Wideband ringing, side lobe echo from a trawl body
Figure 1. Excerpt from Kloser and Sutton (2020) Figure 6: Example broadband echogram (35-45 kHz) showing transdcuer ringdown and the side-lobe effect.
Kloser and Sutton (2020) investigated the use of broadband echosounders and wide beam transducers. They found that wide beam transducers where useful but they encountered these limitations:
- "Sidelobes hit trawl (Figure 6),
- Greater acoustic dead zone,
- Greater transducer ring-down (Figure 6),
- Multiple targets in sampled volume (horizontal separation)."

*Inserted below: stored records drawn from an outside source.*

Ba2MgAg4Zn3 [P-4m2, no. 115] by r2SCAN → V/N 24 Å³ per atom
compound	symmetry	system	lab value	functional	remark	result
RuZrN2	P-3m1, trigonal	-	-	PBE	-	density 8.184 g/cm³; mean distance to the nearest neighbour 2.214 Å; lattice constant a 3.056 Å; lattice constant c 5.525 Å; mean distance from the Ru site to its 6 nearest neighbours 2.186 Å
TaScO4	P21/c, monoclinic	(001) biaxial strain, ε_∥ = -3.6%, ε_⊥ = 0	-	optB88-vdW	-	mean electron effective mass 1.62 m_e
Cu3NaO2	R-3m, rhombohedral	pressurized to 2.5 GPa	-	vdW-DF	-	volume 15.2 Å³/atom
Cu2CdSiO4	P4mm	-	-	rVV10	-	volume 11.4 Å³/atom
MnTaC	I-4m2, tetragonal	-	-	PBEsol	not the ground state	density 11.50 g/cm³; mean distance to the nearest neighbour 2.007 Å; lattice constant a 4.244 Å; lattice constant c 7.951 Å; mean distance from the Ta site to its 3 nearest neighbours 2.093 Å
Bi	Fm-3m	-	Bi (R-3m): volume = 35.39 Å³/atom (diffraction)	r2SCAN+rVV10	-	volume 30.9 Å³/atom
CdZnW2O8	P2	+2.4% uniaxial strain along [100]	-	PBEsol	-	calculated band gap 2.91 eV
CrLaAsS	P4/nmm, tetragonal	-	-	PBE	-	calculated band gap 0.00 eV
NiAs2	Fm-3m, cubic	-	NiAs2 (Pnnm): volume = 16.29 Å³/atom (diffraction)	r2SCAN	-	volume 16.4 Å³/atom
Hf2Ag	I4/mmm	-	-	PET-OMat-S (machine-learned potential)	-	volume 20.7 Å³/atom
NiPt3Si4	Pmc21, orthorhombic	-0.75% isotropic strain within the (001) plane	-	SevenNet-l3i5 (machine-learned potential)	-	volume 14.5 Å³/atom
Ag2NiPd	Pmmm, orthorhombic	-	-	PBE	-	net magnetic moment 0.12 μB/atom
InAlO3	R32	on the lattice of InGaO3	-	PBE	-	calculated band gap 2.13 eV
PtTe	R-3m, rhombohedral	+2% isotropic strain within the (0001) plane	-	r2SCAN+rVV10	-	density of states within about 0.2 eV of the Fermi level 0.471 states/eV per atom; mean Fermi velocity 8.252 10⁵ m/s
VBiCa2O6	I4/m, tetragonal	-	-	PBE	-	calculated band gap 0.69 eV
HfZr3O8	P-4m2	+0.75% biaxial strain in the (001) plane	-	HSE06@PBE	-	calculated smallest direct gap 6.079 eV
SnMgO2	P4mm, tetragonal	-	-	LDA	doubtful: it includes the strain energy of another functional's geometry	formation energy -1.99 eV/atom
α-quartz SiO2	P3221	-	SiO2 (P42/mnm): optical gap = 8.75 eV (single crystal, 290 K, optical absorption threshold)	GW (G0W0@PBE)	-	calculated smallest direct gap 9.346 eV
Mo3WO12	Pm, monoclinic	-	-	rVV10	-	bulk modulus 61 GPa
ZrSi2N4	R3m, rhombohedral	+2.4% isotropic strain within the (0001) plane	-	BLYP	-	calculated smallest direct gap 2.454 eV
Al2Ga2N3As	Pm, monoclinic	-1% [100] uniaxial strain	-	PET-OMAD-S (machine-learned potential)	-	energy relative to the unstrained cell 0.815 meV/atom; uniaxial stress, positive in tension -2.042 GPa
BeO	Fm-3m, cubic	-	BeO (P63mc): band gap = 10.4 eV	GW (G0W0@PBE)	-	calculated band gap 10.70 eV
Ni	Fm-3m	-	a = 3.52 Å	PBEsol	-	lattice constant a 3.467 Å
HgCdTe2	R3m, rhombohedral	-	-	PBE	-	lattice constant a 4.698 Å; lattice constant c 22.96 Å; density 6.450 g/cm³; mean distance to the nearest neighbour 2.872 Å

First-principles data

hafnium titanium zirconium silicide HfTiZr4Si4 (P4/m), -1% (001) biaxial strain by PET-OMat-S (machine-learned potential) => atomic volume 18 Å³ per atom
WMo2S2Se2Te2 (P3m1), P3m1 atomic arrangement with 0% mixed pairs by sX-LDA => computed band-gap energy 0.0 eV
tin monoxide (SnO) (Pmn2_1) by TASK => computed E_g (direct) 3.184 eV; vs experiment: SnO (P4/nmm): smallest direct gap 2.5 eV
Cd5Hg3Se6Te2 (R3m), uniaxial [1-100] strain of +1.5% by DFT (r2SCAN) => atomic volume 31 Å³ per atom
C20H10N2 (P-1), external pressure of 1.5 GPa by r2SCAN+D3(BJ) => lattice constant a 3.628 Å, unit-cell parameter b 12.30 Å, unit-cell edge length c 13.12 Å, crystal density 1.585 g/cm³, average nearest-neighbour interatomic distance 1.170 Å, minimum first-shell coordination distance d_min of H 1.078 Å; vs experiment: C20H10N2 (P-1): a = 3.79, b = 12.861, c = 13.503 Å (100 K, X-ray diffraction, on the paper's own axes)
La2Co2ZnCd intermetallic (P-3m1) by MACE-MPA-0 (machine-learned potential) (remark: without LO-TO splitting) => highest optical phonon frequency at Γ 213 cm⁻¹
C8H26Al2N4 (P-1) by DFT (LDA) => electron band mass 1.11 m_0
MnGa2SbO8 (Cmmm), at 15 GPa by DFT (r2SCAN) => atomic volume 10 Å³ per atom
potassium nickel lead oxide K2NiPbO4 (P2/m), alternating spin-up and spin-down (100) planes by DFT (r2SCAN) => atomic volume 14 Å³ per atom
titanium orthosilicate (TiSiO4) (Pmmm), -1% (001) biaxial strain by DFT-PBEsol => atomic volume 9 Å³ per atom
VSnS2Se2 (P-3m1), on the lattice of NbSnS2Se2 by vdW-DF-cx => magnetization M 0.2 μB/atom
CBrN (Pmmn), lattice fixed to that of CIN by PBEsol+D3(BJ)-ATM => computed band-gap energy 4.9 eV
In2Rh intermetallic (I4/mcm) by DFT-PBEsol => computed band-gap energy 0.0 eV
LaMn2Sn2 (I4/mmm) by SCAN+rVV10 => magnetization M 0.0 μB/atom
Sr2Ag2ZrSe4S (Cm) by SevenNet-0 (machine-learned potential) => atomic volume 25 Å³ per atom
silica (SiO2) (Ama2) by DFT (r2SCAN) => crystal density 2.182 g/cm³, average nearest-neighbour interatomic distance 1.611 Å, lattice constant a 8.311 Å, unit-cell parameter b 8.812 Å, unit-cell edge length c 4.994 Å, ⟨d_NN⟩ (Si site, 4-fold coordination) 1.612 Å; vs experiment: SiO2 (amorphous, fused silica): density 2.21 g/cm³ (298 K)
titanium(III) oxide (Ti2O3) (Ia-3) by DFT-PBEsol => bulk modulus B_0 206 GPa; vs experiment: Ti2O3 (R-3c): bulk modulus 207.6 GPa (adiabatic)
MgPt4Ni2Pd2 intermetallic (Imm2) by DFT (r2SCAN) => E_f -0.2 eV atom⁻¹
gadolinium fluoride (GdF3) (P6_3/m) by DFT-PBEsol => magnetization M 1.8 μB/atom; vs experiment: GdF3 (Pnma): saturation moment per atom 1.75 μB (powder, 2 K, VSM magnetometry)
TeAsBr (P3m1), lattice fixed to that of TeAsI by evGW0@r2SCAN => computed E_g (direct) 2.013 eV
Ca2MnGe2O7 (P-421m) by PBE+U => E_f -2.6 eV atom⁻¹
tantalum nickel silicide TaNi2Si2 (I4/mmm) by WC => atomic volume 13 Å³ per atom
C6H8N2 (P2_1/c), external pressure of 3 GPa by r2SCAN+D3(BJ) => atomic volume 7 Å³ per atom; vs experiment: C6H8N2 (P21/c) at ambient pressure: volume 9.28 Å³/atom (183 K, diffraction)
YHfFe2CGe2 (Cm) by PBEsol+DMFT => largest screened d-shell local moment in the paramagnetic phase 0.234 μ_B, max. instantaneous d moment 1.739 μ_B, quasi-particle mass in units of the bare band mass 1.237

First-principles data

* glassy InGaZnO4, In atom (bonded to 5 O; 3.45 Å from the defect) at an O vacancy (charge 0; the missing O was bonded to 1 Ga and 2 Zn; nearest metals Zn at 1.6 Å, Ga at 1.7 Å, Zn at 1.8 Å, Zn at 2.7 Å and Zn at 3.3 Å): r²SCAN (remark: not checked against measurements; a learned potential made the glass; with the core hole its sign may differ) initial-state chemical shift of the In 1s binding energy from its mean in the defect-free film -0.07 eV, initial-state chemical shift of the In 1s XPS binding energy from the same atom's defect-free value 0.00 eV
* amorphous phase of In-Ga-Zn-O with 5:1:6 cation stoichiometry, In atom (bonded to 6 O; to 5 O without the defect; 2.95 Å from the defect) at interstitial H (charge -1; as a hydroxyl; nearest metals Zn at 2.3 Å, In at 2.6 Å, In at 2.8 Å, Zn at 2.9 Å and In at 2.9 Å): r²SCAN (remark: not checked against measurements; a learned potential made the glass; it may ionize in a larger cell; metals trap two of the electrons, and in HSE06 such forms are almost never as stable as charge +1; without the cell's charged background, about 0.2 eV higher per unit of positive charge; with the core hole its sign may differ) initial-state chemical shift of the In 1s binding energy from its mean in the defect-free film -0.10 eV, initial-state chemical shift of the In 1s XPS binding energy from the same atom's defect-free value -0.07 eV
CaPdSn in Pnma, (100) surface, ending in Ca over Sn by DFT (r2SCAN) -> tensile surface stress averaged over directions 0.8 N/m
Sr2Cu6P5 in No. 139, (101) face, Cu termination above P, P, Cu and Sr by DFT (r2SCAN) -> tensile surface stress averaged over directions 1.5 N/m
Zr5Sb3S in No. 193, (11-22) face, Sb termination above 2 Zr by DFT (r2SCAN) -> tensile surface stress averaged over directions 1.5 N/m
C15 ScAl2 in Fd-3m, (100) surface, ending in half a plane of Sc over 2 Al by DFT (r2SCAN) -> tensile surface stress averaged over directions 1.3 N/m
First-principles data

- BeZnSn<sub>2</sub>As<sub>4</sub> (#82): BSE on r2SCAN X-ray linear dichroism (XLD) at the beryllium K edge 2.41 Mb, energy of the first Be K-edge peak below the conduction band minimum (BSE) -0.3 eV
- Hg<sub>3</sub>BeTe<sub>4</sub> (#215): BSE on r2SCAN X-ray linear dichroism (XLD) at the beryllium K edge 0.00 Mb, energy of the first Be K-edge peak below the conduction band minimum (BSE) -2.3 eV
- potassium fluoroboratoberyllate (#155): BSE on r2SCAN X-ray linear dichroism (XLD) at the beryllium K edge 7.21 Mb, energy of the first Be K-edge peak below the conduction band minimum (BSE) -0.9 eV
- Be2Ge2SbP3 (C2): BSE on r2SCAN X-ray linear dichroism (XLD) at the beryllium K edge 1.48 Mb, energy of the first Be K-edge peak below the conduction band minimum (BSE) -2.7 eV
- HgBeS<sub>2</sub> (#122): BSE on r2SCAN X-ray linear dichroism (XLD) at the beryllium K edge 3.88 Mb, energy of the first Be K-edge peak below the conduction band minimum (BSE) -2.0 eV
- HgBeSe<sub>2</sub> (#122): BSE on r2SCAN X-ray linear dichroism (XLD) at the beryllium K edge 3.66 Mb, energy of the first Be K-edge peak below the conduction band minimum (BSE) -2.2 eV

Calculated properties

RuCa3LiO6 (space group R-3c) was studied in r2SCAN, where its valence-band separation E_v1 − E_v2 within the VBM spin channel equals 0.00 eV.
C20H10F2N2O2 (space group P21/c) was studied in r²SCAN+rVV10, where its N NQCC (absolute value) equals 3.18 MHz, its highest-frequency N NQR line equals 2.78 MHz, its V_zz at the F nucleus equals 27.3 ×10²¹ V/m² and its asymmetry parameter η of the F EFG tensor equals 0.13.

First-principles data

With LDA on r²SCAN+rVV10 geometries, we obtain for an unsupported 8-cation-layer (101) slab cleaved from ferroelectric o-ZrO₂ (Pca21) (c as the polar axis, biaxial strain of +1.5%, OH⁻/H⁺ adsorbed on the positive/negative polar surfaces, 1 each per 38 Å²) (remark: not checked against measurements; sensitive to the arrangement of H) a vacuum level at the polarization's positive face minus that at its negative face of 1.24 eV.

Calculations on an unsupported 10-cation-layer (011) slab cleaved from ferroelectric o-HfO₂ (Pca21) (polar along c, both faces bare) with r²SCAN+rVV10 (remark: not checked against measurements; it may have no barrier to the lower form; only metastable) yield a vacuum level at the polarization's positive face minus that at its negative face of -2.92 eV.

Calculations on an unsupported 8-cation-layer (101) slab cleaved from ferroelectric o-Hf₀.₅Zr₀.₅O₂ (Pca21) (polar c axis, layer-by-layer Hf/Zr ordering, coverage of 1 H₂O on each face with 1 H⁺ relocated from the positive to the negative face, both per 37 Å²) with HSE06 on r²SCAN+rVV10 geometries (remark: not checked against measurements; sensitive to the arrangement of H) yield a vacuum level at the polarization's positive face minus that at its negative face of -0.26 eV and a change in ionisation energy from the bare film (from the bulk band edge, mean of both faces) of -0.23 eV.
Simulation summary

Formula, Symmetry, Case, Method, Remark, Highest optical phonon frequency at Γ [cm^-1]
AlGa2Tl2Sb5, R3m, -, r²SCAN, without LO-TO splitting, 309
PdSiSO2, Pmma, at 4 GPa, rVV10, without LO-TO splitting, 969
NbRb2F4, I4/mmm, on the lattice of Cs2NbF4, PET-MAD-S 1.6 (machine-learned potential), without LO-TO splitting, 456
TlLi2PO4, I-42m, -, r²SCAN, without LO-TO splitting, 983
Zn2BeMgS4, P3m1, -, SevenNet-0 (machine-learned potential), without LO-TO splitting, 568
ordered V2Si0.25Ge0.75, P422, on the lattice of Mo8SiGe3, GGA-PBEsol, without LO-TO splitting, 400
PdPt2Ni, P4/mmm, -, PET-OMat-S (machine-learned potential), without LO-TO splitting, 237
ordered Ba0.5Ca0.5LiP, P-3m1, -, r²SCAN, without LO-TO splitting, 409
TaNaCs2Se4, I-42m, -, r²SCAN, without LO-TO splitting, 273
Al3PtNb2, Cmmm, +2% biaxial strain in the (001) plane, r²SCAN, without LO-TO splitting, 345
AlKSi, P63/mmc, -, LDA, without LO-TO splitting, 453
CsCdP, P4/nmm, -, r²SCAN, without LO-TO splitting, 244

Computed values

Within DFT-PBEsol, trigonal PbCdTe2 (P3m1, #156) is found to have a cell volume per atom of 39.5 Å³ per atom. rhombohedral MnYbO2 (R-3m, #166) was studied in PET-OMat-S (machine-learned potential) (remark: not the ground state), where its cell volume per atom equals 12.4 Å³ per atom. Within DFT-PBEsol, tetragonal ZrTiSr2O6 (I4/m, #87) is found to have a cell volume per atom of 12.9 Å³ per atom. tetragonal LuSi2TaO8 (I-4m2, #119) was studied in DFT-PBEsol, where its cell volume per atom equals 10.8 Å³ per atom. cubic HfFeLa2S6 (Fm-3m, #225) was studied in DFT-PBEsol, where its cell volume per atom equals 19.7 Å³ per atom. Within GFN1-xTB (tight binding), W4SSe7 (P3m1) (-2% uniaxial strain along [11-20]) is found to have a cell volume per atom of 18.3 Å³ per atom. cubic TiSi2 (Fm-3m, #225) was studied in DFT-PBE, where its cell volume per atom equals 17.8 Å³ per atom. Experimentally, TiSi2 (Fddd) has a volume of 14.14 Å³/atom (diffraction). trigonal GeSi3C3Sn (P3m1, #156) was studied in GFN1-xTB (tight binding), where its cell volume per atom equals 14.2 Å³ per atom. InAlP2 (P3m1) was studied in DFT-PBEsol, where its cell volume per atom equals 22.8 Å³ per atom. monoclinic ZrHf3S5Se3 (Pm, #6) (+3% axial strain in the [100] direction) was studied in DFT (LDA), where its cell volume per atom equals 21.9 Å³ per atom. rock-salt ErSb (Fm-3m) (+2% biaxial strain in the (111) plane) was studied in SevenNet-l3i5 (machine-learned potential), where its cell volume per atom equals 29.6 Å³ per atom. Measurements on unstrained ErSb (Fm-3m) find a volume of 28.46 Å³/atom (diffraction). Within PET-OMat-S (machine-learned potential), trigonal ordered ZnS0.5Se0.5 (P3m1, #156) (+0.75% axial strain in the [11-20] direction) is found to have a cell volume per atom of 22.0 Å³ per atom. Within DFT-PBEsol, orthorhombic SnGeSi2O8 (Pmmm, #47) (+0.8% axial strain in the [010] direction) is found to have a cell volume per atom of 9.5 Å³ per atom. Within EAM (force field), WAl (Cmme) (remark: doubtful: it relaxed to a cell whose proportions differ from the given one's by over 8%) is found to have a cell volume per atom of 17.1 Å³ per atom. orthorhombic Al12NbTaTi2 (Pmmm, #47) was studied in DFT (r2SCAN), where its cell volume per atom equals 15.7 Å³ per atom. Hf3Zr3CN5 (P2/m) was studied in PET-MAD-S 1.6 (machine-learned potential), where its cell volume per atom equals 12.1 Å³ per atom.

Side lobe and beam pattern
The echogram of Figure 1, shows half-moon shaped fish echoes detected by the main lobe of the transducer. The identified side lobe trawl body echoes are notably similar in value to the fish echoes, which is unexpected because the first transducer side lobe is significantly less sensitive than the main lobe and lies well outside of the 3dB beam angles of the main lobe.
To demonstrate the relative sensitivity of side lobe to main lobe, the 1.2.2.3 directivity example used by Demer et al (2015)) displays a first side lobe sensitivity of about 10% compared to the main lobe (Figure 2), which has a 3dB beam angle of approximately 13 degrees (Figure 3).
Figure 2. Excerpt from Demer et al (2015) Figure 1.3 Equivalent representation of transducer directivity pattern b(θ) (dimensionless) versus angle (θ) off the beam axis (θ = α, or β) of a piston transducer with a diameter equal to 50 wavelengths. α is the minor-axis angle and β is the major-axis angle.
Figure 3. Excerpt from Demer et al (2015) Figure 1.3 Equivalent representation of transducer directivity pattern B(θ) = 10 log10 b(θ) (dB re 1) versus angle (θ) of a piston transducer with a diameter equal to 50 wavelengths.